A critical iceberg warning missed: It has been said that senior radio operator Jack Phillips did not pass along the last, clearest warning about the iceberg to the ship’s captain, Edward Smith. Supposedly, the reason for the oversight was that the message did not have the prefix “MSG” (Masters’ Service Gram), which required a captain to personally acknowledge that he had received the message. Thus, Phillips deemed it non-urgent, according to a 2012 PhysicsWorld retrospective.

A possible wrong turn: Louise Patten, the granddaughter of the ship’s most senior surviving officer, Charles Lightoller, claims that Lightoller told his wife that a crew member turned the ship “the wrong way” and into the course of the iceberg after First Officer William Murdoch first spotted the iceberg and gave a ‘hard a-starboard’ order. The cruise liner was operating under two communications systems that were in direct conflict with one another, she told The Guardian in 2010, so that “a command to turn ‘hard a-starboard’ meant turn the wheel right under one system and left under the other.” By the time the move had been corrected, it was too late.

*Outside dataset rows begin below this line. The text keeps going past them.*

formula & space group & functional & L* & a* & CIELAB b* & CIELAB chroma \\
\hline
DyRuB₂ & Pnma & r2SCAN & 76 & -1 & 9 & 9 \\
Sc₆Sn₂C & Fm-3m & r2SCAN & 70 & 1 & -2 & 3 \\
First-principles data

intermetallic BaIn<sub>2</sub> [P4/nmm], -4.5% uniaxial strain along [110]
functional: PBE+D3
remark: doubtful
E<sub>strain</sub>: 9.016 meV/atom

Task: estimate the r²SCAN result for a Ga atom (neighbours O at 1.88, 1.89, 1.93, 1.93 and 2.06 Å; nearest metal Zn at 2.96 Å; 2.49 Å from the defect) at interstitial H (charge +1; as a hydroxyl; nearest metals Ga at 2.3 Å, In at 2.5 Å, Ga at 2.5 Å, Zn at 2.6 Å and Ga at 2.7 Å) in InGaZnO₄ quenched into the amorphous state at 270 K ps⁻¹ (remark: such values missed their lab check; a learned potential made the glass; the sign means little, as η is near 1).
Answer: ⁷¹Ga C_Q 15.9 MHz and asymmetry parameter η of the electric field gradient tensor 0.95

The climate in 1912: Newspapers like the New York Times remarked that the North Atlantic was particularly icy that year. More recently, in 2012, researchers from Texas State University-San Marcos and Sky & Telescope magazine argued that a rare lunar event could have put the iceberg in the ship’s path. The Earth was unusually close to the Sun and Moon, which could have caused record tides that may have refloated icebergs that had been stuck off the coasts of Labrador and Newfoundland.

Weak shipbuilding materials: Materials scientists Tim Foecke and Jennifer Hooper McCarty have claimed the pieces holding together the steel plates toward the bow and the stern of the ship were made of low-quality iron rivets that could have broken more easily upon collision.

A possible shortage of binoculars: Some say binoculars could have spotted the iceberg, but the ship’s collection was inaccessible because the officer who had the key to the supply was bumped from the crew at the last minute.

A lifeboat shortage: Even if the ship were going to sink anyway, some believe that the extreme loss of life involved could have been avoided if there had been more lifeboats available. There were 20, which could only hold 1,718 passengers though the ship could transport nearly twice that many, according to the Royal Institution of Naval Architects. About 700 passengers survived the disaster.